■ **What you should do**:
When the line containing "S 21.0 Å3 |" appears in the entries below, begin printing there and stop after the line containing "C 14.6 Å3 |"; print each of those lines exactly and no other line.

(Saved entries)

First-principles data

| formula | space group | theory | result |
|---|---|---|---|
| Ba3SbO | Pm-3m | r²SCAN+rVV10 | mean Bader basin volume V_Bader of Ba 28.5 Å3; mean Bader basin volume V_Bader of Sb 54.0 Å3; mean Bader basin volume V_Bader of O 15.4 Å3 |
| orthorhombic Au3Al2 | Pnma, #62 | r2SCAN meta-GGA | mean Bader basin volume V_Bader of Au 24.4 Å3; mean Bader basin volume V_Bader of Al 7.0 Å3 |
| orthorhombic Ca2Pt8P | Amm2, #38 | r2SCAN meta-GGA | mean Bader basin volume V_Bader of Ca 12.9 Å3; mean Bader basin volume V_Bader of Pt 19.9 Å3; mean Bader basin volume V_Bader of P 13.0 Å3 |
| rhombohedral K4ScPa3Te8 | R-3m, #166 | r²SCAN+rVV10 | mean Bader basin volume V_Bader of K 22.0 Å3; mean Bader basin volume V_Bader of Sc 12.6 Å3; mean Bader basin volume V_Bader of Pa 24.6 Å3; mean Bader basin volume V_Bader of Te 47.2 Å3 |
| monoclinic guanidinium hexafluorosilicate | C2/m, #12 | r²SCAN+rVV10 | mean Bader basin volume V_Bader of Si 2.3 Å3; mean Bader basin volume V_Bader of C 4.2 Å3; mean Bader basin volume V_Bader of N 16.1 Å3; mean Bader basin volume V_Bader of H 2.6 Å3; mean Bader basin volume V_Bader of F 14.3 Å3 |
| tetragonal Hf2Pd | I4/mmm, #139 | r2SCAN meta-GGA | mean Bader basin volume V_Bader of Hf 17.1 Å3; mean Bader basin volume V_Bader of Pd 22.3 Å3 |
| trigonal Sr3Fe2PdO9 | P-3m1, #164 | r²SCAN+U | mean Bader basin volume V_Bader of Sr 15.3 Å3; mean Bader basin volume V_Bader of Fe 6.7 Å3; mean Bader basin volume V_Bader of Pd 10.2 Å3; mean Bader basin volume V_Bader of O 11.8 Å3 |
| orthorhombic FrMoF6 | Immm, #71 | r²SCAN+U | mean Bader basin volume V_Bader of Fr 42.2 Å3; mean Bader basin volume V_Bader of Mo 8.9 Å3; mean Bader basin volume V_Bader of F 17.0 Å3 |
| monoclinic NiTi2S4 | Cm, #8 | r2SCAN meta-GGA | mean Bader basin volume V_Bader of Ni 11.6 Å3; mean Bader basin volume V_Bader of Ti 9.0 Å3; mean Bader basin volume V_Bader of S 22.5 Å3 |
| orthorhombic EuAl3AmO7 | Cmm2, #35 | r2SCAN meta-GGA | mean Bader basin volume V_Bader of Eu 17.4 Å3; mean Bader basin volume V_Bader of Al 3.5 Å3; mean Bader basin volume V_Bader of Am 19.1 Å3; mean Bader basin volume V_Bader of O 16.0 Å3 |
| MoMn4Al | F-43m | r2SCAN meta-GGA | mean Bader basin volume V_Bader of Mo 17.8 Å3; mean Bader basin volume V_Bader of Mn 13.0 Å3; mean Bader basin volume V_Bader of Al 10.4 Å3 |
| monoclinic Tl2HfSi2O7 | P21/m, #11 | r2SCAN meta-GGA | mean Bader basin volume V_Bader of Tl 26.8 Å3; mean Bader basin volume V_Bader of Hf 9.9 Å3; mean Bader basin volume V_Bader of Si 2.7 Å3; mean Bader basin volume V_Bader of O 15.1 Å3 |
| CoRu5Ga6 | Immm | r2SCAN meta-GGA | mean Bader basin volume V_Bader of Co 12.1 Å3; mean Bader basin volume V_Bader of Ru 16.3 Å3; mean Bader basin volume V_Bader of Ga 11.0 Å3 |
| KCdZnF6 | P312 | r2SCAN meta-GGA | mean Bader basin volume V_Bader of K 20.9 Å3; mean Bader basin volume V_Bader of Cd 14.6 Å3; mean Bader basin volume V_Bader of Zn 7.6 Å3; mean Bader basin volume V_Bader of F 16.7 Å3 |
| YCoP | I41md | r2SCAN meta-GGA | mean Bader basin volume V_Bader of Y 14.4 Å3; mean Bader basin volume V_Bader of Co 15.4 Å3; mean Bader basin volume V_Bader of P 20.4 Å3 |
| trigonal V3Br7Cl | P3m1, #156 | r²SCAN+U+rVV10 | mean Bader basin volume V_Bader of V 10.7 Å3; mean Bader basin volume V_Bader of Br 32.4 Å3; mean Bader basin volume V_Bader of Cl 26.7 Å3 |
| rhombohedral Cu3NiTi8S16 | R3m, #160 | r2SCAN meta-GGA | mean Bader basin volume V_Bader of Cu 13.2 Å3; mean Bader basin volume V_Bader of Ni 12.8 Å3; mean Bader basin volume V_Bader of Ti 9.1 Å3; mean Bader basin volume V_Bader of S 23.0 Å3 |
| SrFe3Ge2 | P63/mmc | r2SCAN meta-GGA | mean Bader basin volume V_Bader of Sr 19.8 Å3; mean Bader basin volume V_Bader of Fe 13.8 Å3; mean Bader basin volume V_Bader of Ge 22.5 Å3 |
| tetragonal YTaCo | P4/nmm, #129 | r2SCAN meta-GGA | mean Bader basin volume V_Bader of Y 17.7 Å3; mean Bader basin volume V_Bader of Ta 18.1 Å3; mean Bader basin volume V_Bader of Co 23.6 Å3 |
| La2AgIn | Fm-3m | r2SCAN meta-GGA | mean Bader basin volume V_Bader of La 25.9 Å3; mean Bader basin volume V_Bader of Ag 30.6 Å3; mean Bader basin volume V_Bader of In 36.9 Å3 |
| rhombohedral Y3Ni8Pd | R3m, #160 | r2SCAN meta-GGA | mean Bader basin volume V_Bader of Y 13.9 Å3; mean Bader basin volume V_Bader of Ni 14.0 Å3; mean Bader basin volume V_Bader of Pd 18.4 Å3 |
| orthorhombic NaBaAlS3 | Pnma, #62 | r2SCAN meta-GGA | mean Bader basin volume V_Bader of Na 10.0 Å3; mean Bader basin volume V_Bader of Ba 26.9 Å3; mean Bader basin volume V_Bader of Al 5.1 Å3; mean Bader basin volume V_Bader of S 36.1 Å3 |
| monoclinic C7H8O4 | P21/c, #14 | r²SCAN+rVV10 | mean Bader basin volume V_Bader of C 7.2 Å3; mean Bader basin volume V_Bader of H 6.6 Å3; mean Bader basin volume V_Bader of O 15.6 Å3 |
| CoV2S6 | C2/m | r²SCAN+rVV10 | mean Bader basin volume V_Bader of Co 11.4 Å3; mean Bader basin volume V_Bader of V 8.4 Å3; mean Bader basin volume V_Bader of S 21.0 Å3 |
| Cs2LiCmCl6 | Fm-3m | r²SCAN+rVV10 | mean Bader basin volume V_Bader of Cs 37.0 Å3; mean Bader basin volume V_Bader of Li 3.7 Å3; average Bader volume of Cm 18.6 Å3; mean Bader basin volume V_Bader of Cl 32.0 Å3 |
| tetragonal LaRh2B2C | I4/mmm, #139 | r2SCAN meta-GGA | mean Bader basin volume V_Bader of La 18.7 Å3; mean Bader basin volume V_Bader of Rh 16.5 Å3; mean Bader basin volume V_Bader of B 5.7 Å3; mean Bader basin volume V_Bader of C 14.6 Å3 |
| rhombohedral Na4CoIr3S8 | R-3m, #166 | r2SCAN meta-GGA | mean Bader basin volume V_Bader of Na 9.0 Å3; mean Bader basin volume V_Bader of Co 9.9 Å3; mean Bader basin volume V_Bader of Ir 16.2 Å3; mean Bader basin volume V_Bader of S 23.0 Å3 |
| orthorhombic CaCuGe2 | Cmcm, #63 | r2SCAN meta-GGA | mean Bader basin volume V_Bader of Ca 13.9 Å3; mean Bader basin volume V_Bader of Cu 16.0 Å3; mean Bader basin volume V_Bader of Ge 23.1 Å3 |
| orthorhombic LiCaSi2 | Pnma, #62 | r2SCAN meta-GGA | mean Bader basin volume V_Bader of Li 3.7 Å3; mean Bader basin volume V_Bader of Ca 14.6 Å3; mean Bader basin volume V_Bader of Si 31.0 Å3 |
| alpha-LiUO2(AsO4) | P-1, #2 | r2SCAN meta-GGA | mean Bader basin volume V_Bader of Li 3.4 Å3; mean Bader basin volume V_Bader of U 15.0 Å3; mean Bader basin volume V_Bader of As 7.8 Å3; mean Bader basin volume V_Bader of O 16.5 Å3 |
| β-sodium metavanadate | - | r2SCAN meta-GGA | mean Bader basin volume V_Bader of Na 8.7 Å3; mean Bader basin volume V_Bader of V 7.2 Å3; mean Bader basin volume V_Bader of O 17.6 Å3 |
| monoclinic Mg2PdSn2 | C2/m, #12 | r2SCAN meta-GGA | mean Bader basin volume V_Bader of Mg 7.4 Å3; mean Bader basin volume V_Bader of Pd 29.1 Å3; mean Bader basin volume V_Bader of Sn 33.2 Å3 |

SnO2 (P42/mnm) with a substitutional niobium concentration of 1.7×10²¹ cm⁻³ (6.25% of the tin positions), periodic array of neutral dopants, at the undoped r2SCAN lattice, no spin-orbit coupling by TASK on r²SCAN geometries (remark: not checked against measurements; dopant states pin the Fermi level, so the carrier count is an estimate) -> Nb-projected weight of the conduction-band edge 6.2 %, conduction band edge spin splitting (minority minus majority) 0.056 eV
Nb-substituted ZnO (P63mc, Zn-site dopant fraction 6.25%, dopant concentration 2.6×10²¹ cm⁻³), periodic array of neutral dopants, at the undoped r2SCAN lattice, no spin-orbit coupling by DFT (r2SCAN) (remark: not checked against measurements) -> Nb-projected weight of the conduction-band edge 2.2 %, conduction band edge spin splitting (minority minus majority) 0.069 eV
R3m-phase InGaZnO4 doped on the In site at Nb/(Nb + In) = 11.1 at.% (1.4×10²¹ Nb atoms/cm³), crystal with Ga and Zn in separate layers, periodic array of neutral dopants, at the undoped r2SCAN lattice, site symmetry m, no spin-orbit coupling by HSE06 on r²SCAN geometries (remark: not checked against measurements; another form is close in energy, and other methods may prefer it) -> Nb-projected weight of the conduction-band edge 6.6 %, conduction band edge spin splitting (minority minus majority) -0.055 eV
β-Ga2O3 (C2/m) with Nb on 2.5% of the Ga sites (9.5×10²⁰ cm⁻³), periodic array of neutral dopants, site beside 6 O, at the undoped r2SCAN lattice, site symmetry m, no spin-orbit coupling by DFT (r2SCAN) (remark: not checked against measurements; dopant states pin the Fermi level, so the carrier count is an estimate) -> Nb-projected weight of the conduction-band edge 6.1 %, conduction band edge spin splitting (minority minus majority) -0.015 eV
P42/mnm phase of SnO2 in which niobium substitutes for 3.12% of the tin atoms (8.6×10²⁰ dopants per cm³), periodic array of neutral dopants, at the undoped r2SCAN lattice, no spin-orbit coupling by LAK on r²SCAN geometries (remark: not checked against measurements; dopant states pin the Fermi level, so the carrier count is an estimate) -> Nb-projected weight of the conduction-band edge 0.8 %, conduction band edge spin splitting (minority minus majority) 0.010 eV
SnO2 (P42/mnm) with a substitutional niobium concentration of 1.1×10²¹ cm⁻³ (4.17% of the tin positions), periodic array of neutral dopants, at the undoped r2SCAN lattice, no spin-orbit coupling by LAK on r²SCAN geometries (remark: not checked against measurements; dopant states pin the Fermi level, so the carrier count is an estimate) -> Nb-projected weight of the conduction-band edge 2.0 %, conduction band edge spin splitting (minority minus majority) 0.018 eV
ZnO (P63mc) with Nb on 2.78% of the Zn sites (1.2×10²¹ cm⁻³), periodic array of neutral dopants, at the undoped r2SCAN lattice, site symmetry m, no spin-orbit coupling by DFT (r2SCAN) (remark: not checked against measurements; another form is close in energy, and other methods may prefer it; dopant states pin the Fermi level, so the carrier count is an estimate) -> Nb-projected weight of the conduction-band edge 1.1 %, conduction band edge spin splitting (minority minus majority) 0.028 eV
InGaZnO4 (R3m) with Nb on 25% of the Ga sites (3.1×10²¹ cm⁻³), crystal with Ga and Zn in separate layers, periodic array of neutral dopants, at the undoped r2SCAN lattice, site symmetry m, no spin-orbit coupling by HSE06 on r²SCAN geometries (remark: not checked against measurements; another form is close in energy, and other methods may prefer it) -> Nb-projected weight of the conduction-band edge 2.9 %, conduction band edge spin splitting (minority minus majority) 0.169 eV
InGaZnO4:Nb (R3m) at a doping concentration of 7.7×10²⁰ cm⁻³ (6.25% of Zn replaced), crystal with Ga and Zn in separate layers, periodic array of neutral dopants, at the undoped r2SCAN lattice, no spin-orbit coupling by LAK on r²SCAN geometries (remark: not checked against measurements; dopant states pin the Fermi level, so the carrier count is an estimate) -> Nb-projected weight of the conduction-band edge 0.4 %, conduction band edge spin splitting (minority minus majority) 0.012 eV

{"compound": "Ni3Sb2", "space_group": "Ibam", "method": "r2SCAN meta-GGA", "average volume per atom [Å³/atom]": 15.7}
{"compound": "Ba2IrCuAl4", "space_group": "Amm2", "method": "DFT (PBEsol)", "average volume per atom [Å³/atom]": 23.2}
{"compound": "SrCa3Hf4Sb8", "space_group": "R-3m", "method": "DFT (PBEsol)", "N(E) within ~0.4 eV of EF [states/eV per atom]": 0.258}
{"compound": "Rh3P2", "space_group": "P-4m2", "method": "vdW-DF-cx", "remark": "doubtful: it includes the strain energy of another functional's geometry", "ΔEf [eV per atom]": -0.66}
{"compound": "WTiS4", "space_group": "P-6m2", "method": "rev-vdW-DF2", "single-crystal elastic constant C33 [GPa]": 52.61, "single-crystal elastic constant C44 [GPa]": 10.41, "νH": 0.260}
{"compound": "FeNiCu2", "space_group": "I-4m2", "method": "TASK", "net magnetization [μ_B/atom]": 1.00}
{"compound": "copper(II) hexafluorosilicate (CuSiF6)", "space_group": "P-1", "system": "on the lattice of CuGeF6", "method": "HSE06 hybrid DFT", "maximum local spin moment [Bohr magnetons]": 0.880}
{"compound": "NiPd2Fe", "space_group": "P4/mmm", "system": "+1% biaxial strain in the (001) plane", "method": "r2SCAN meta-GGA", "N(E) within ~0.2 eV of EF [states/eV per atom]": 0.638, "mean magnitude of the group velocity on the Fermi surface [10⁵ m/s]": 3.423, "spin polarization ratio near the Fermi energy [%]": -63.07, "maximum local spin moment [Bohr magnetons]": 3.499, "orbital magnetic moment of the most magnetic element [Bohr magnetons]": 0.054, "ΔE vs. the undeformed cell [meV/atom]": 1.474}
{"compound": "Ca4AgTiN2", "space_group": "Amm2", "method": "DFT (PBEsol)", "N(E) within ~0.2 eV of EF [states/eV per atom]": 0.488, "spin polarization ratio near the Fermi energy [%]": 29.69, "maximum local spin moment [Bohr magnetons]": 1.665}
{"compound": "BaCaSbBr", "space_group": "R-3m", "method": "SevenNet-0 (machine-learned potential)", "K0 [GPa]": 30}
{"compound": "C4Cl6Ge2O4Ru", "space_group": "P2_1/c", "system": "at 1 GPa", "method": "rVV10", "effective mass of electrons [m_e]": 3.55}
{"compound": "RhTeBr", "space_group": "P3m1", "method": "rev-vdW-DF2", "softest optical mode frequency at q = 0 (negative if unstable) [cm⁻¹]": 111.0}
{"compound": "Cr2Ir", "space_group": "Cmcm", "method": "DFT (PBEsol)", "calculated energy gap [eV]": 0.00}
{"compound": "Al2B4As3PSb2", "space_group": "Cm", "method": "DFT (PBEsol)", "direction-averaged hole mass mh (harmonic mean) [m_e]": 0.266}
{"compound": "YCo2In", "space_group": "P6_3/mmc", "method": "BEEF-vdW", "average volume per atom [Å³/atom]": 18.2}
{"compound": "Ba2TiSnO6", "space_group": "Fm-3m", "method": "r2SCAN meta-GGA", "average volume per atom [Å³/atom]": 13.4}
{"compound": "SrAg3Ga2", "space_group": "P6/mmm", "method": "AM05", "N(E) within ~0.2 eV of EF [states/eV per atom]": 0.475}
{"compound": "Sc3In2Ga2N7", "space_group": "R3m", "method": "r2SCAN meta-GGA", "effective mass of electrons [m_e]": 0.53}
{"compound": "xenon (Xe)", "space_group": "Fm-3m", "method": "HLE16", "E_onset (α = 10 μm⁻¹) [eV]": 9.178, "optical reflectance for 589 nm light [%]": 2.562, "optical constant n at 589 nm": 1.381, "k (589 nm)": 0.000, "optical constant n at 193 nm": 1.493, "k (193 nm)": 0.000, "experimental value": "Xe (solid, Fm-3m): refractive index 1.485 (at 589 nm, 80 K)"}
{"compound": "Mo3Au2", "space_group": "I4/mmm", "system": "on the lattice of Nb3Au2", "method": "r2SCAN meta-GGA", "K0 [GPa]": 110}
{"compound": "Pb2HgSn3S6", "space_group": "C2/m", "method": "r2SCAN-L", "remark": "doubtful: it includes the strain energy of another functional's geometry", "ΔEf [eV per atom]": -0.46}
{"compound": "Cr2FeGaN", "space_group": "P4/mmm", "system": "-1.2% biaxial strain in the (001) plane", "method": "r2SCAN meta-GGA", "average volume per atom [Å³/atom]": 11.6}
{"compound": "W2MoSe6", "space_group": "P-6m2", "system": "at 0.5 GPa", "method": "r2SCAN+D3(BJ)", "lattice parameter along the a axis [Å]": 3.294, "lattice parameter c [Å]": 19.98, "density ρ [g/cm^3]": 8.291, "nearest-neighbor distance averaged over all atoms [Å]": 2.527, "minimum first-shell distance around Mo [Å]": 2.524, "d_max from Mo to its first coordination shell [Å]": 2.524}
{"compound": "Sc2GeAt2", "space_group": "R-3m", "method": "rev-vdW-DF2", "N(E) within ~0.2 eV of EF [states/eV per atom]": 0.166}
{"compound": "TiAu4", "space_group": "I4/m", "method": "WC", "remark": "doubtful: the average over energy may be far from the value at the Fermi level itself, and can even change the other way", "N(E) within ~0.2 eV of EF [states/eV per atom]": 0.701}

■ **Finished task**:
| CoV2S6 | C2/m | r²SCAN+rVV10 | mean Bader basin volume V_Bader of Co 11.4 Å3; mean Bader basin volume V_Bader of V 8.4 Å3; mean Bader basin volume V_Bader of S 21.0 Å3 |
| Cs2LiCmCl6 | Fm-3m | r²SCAN+rVV10 | mean Bader basin volume V_Bader of Cs 37.0 Å3; mean Bader basin volume V_Bader of Li 3.7 Å3; average Bader volume of Cm 18.6 Å3; mean Bader basin volume V_Bader of Cl 32.0 Å3 |
| tetragonal LaRh2B2C | I4/mmm, #139 | r2SCAN meta-GGA | mean Bader basin volume V_Bader of La 18.7 Å3; mean Bader basin volume V_Bader of Rh 16.5 Å3; mean Bader basin volume V_Bader of B 5.7 Å3; mean Bader basin volume V_Bader of C 14.6 Å3 |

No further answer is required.